Watch out, Bavaria!
A country and its cliché in historical humour postcards
11.10.2025 - 15.03.2026 ,
Kloster Seeon (Seeon Monastery)
What is typically Bavarian? Where does the image of the shoe-slapping, yodelling, beer-drinking, farmer-smart or brawling Bavarian in lederhosen come from? This Bavarian cliché has been spreading around the world since the 19th century, when the postcard began its journey as a fast and inexpensive medium. The editor at Allitera Verlag in Munich, Dietlind Pedarnig, has studied this Bavarian culture and published the book "Obacht, Bayern! A country and its cliché in historical humour postcards".
The exhibition in the Mesnerhaus near Kloster Seeon (Seeon Monastery) with the same title shows a wide selection of historical humour postcards (1870 - 1945) and reveals connections of current relevance.

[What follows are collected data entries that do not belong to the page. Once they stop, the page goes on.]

Simulation summary

Crystal	Space group	Functional	Average Bader volume of U [Å^3]	Average Bader volume of Ru [Å^3]	Average Bader volume of Zn [Å^3]
URu2Zn20	Fd-3m	r2SCAN meta-GGA	21.7	17.2	14.7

First-principles data

crystal & symmetry & functional & calculated widest gap near the Fermi level [eV] & calculated gap between filled and empty levels [eV] \\
\hline
GeO8TiZr2 & P1 & HSE06 & 4.709 & 4.709 \\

compound, space group, functional, result, expt.
MoCr2Co2Be18, "Fd-3m, No. 227", DFT-r2SCAN, volume 9.2 Å³/atom, -
Cs2Fe2WO7, "C2, No. 5", DFT-PBE, calculated band gap 1.54 eV, -
Ag2CoI4, "I-42m, No. 121", r²SCAN+U+rVV10, calculated band gap 2.02 eV, -
CsVI3, "P63/mmc, No. 194", DFT-PBE, volume 40.9 Å³/atom, volume = 38.72 Å³/atom (diffraction)
ArCaCl2, "R-3m, No. 166", r²SCAN+rVV10, calculated least direct gap 6.57 eV, -
AgCuS4, "P2/m, No. 10", r²SCAN+rVV10, formation energy -0.14 eV/atom, -
CrS (chromium(II) sulfide), "P42/mmc, No. 131", r²SCAN+rVV10, formation energy -0.77 eV/atom, "CrS (monoclinic, C2/c): formation enthalpy = -155.65 kJ/mol (298 K)"
LiBe2(BO3)F2, "C2, No. 5", DFT-r2SCAN, formation energy -2.96 eV/atom, -
Ba2HgTl3, "P3m1, No. 156", DFT-r2SCAN, net magnetic moment 0.00 μB/atom, -
Na2H(OH), Pnma, DFT-PBE, formation energy -0.85 eV/atom, -
VO2F, Cmcm, DFT-HSE06, calculated least direct gap 3.01 eV, -
Tl2AgFeF6, "P4/m, No. 83", r²SCAN+U, volume 16.6 Å³/atom, -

In 1870, the first German postcard began its journey and enjoyed an unexpectedly rapid success. In the postcard's heyday around 1900, one billion postcards were sent throughout Germany every year. Tourism, which was emerging at this time, certainly contributed significantly to this boom. An absolute bestseller: the genre of so-called humour (or joke) cards. Bavarian publishers did profitable business with depictions of mountains, beer, Dirndl and Lederhosen or the dachshund, and with them illustrators, painters and graphic artists. The exhibition is a humorous journey through Bavarian self-images and invites you to discover with a smile how Bavarians saw themselves and how others saw them.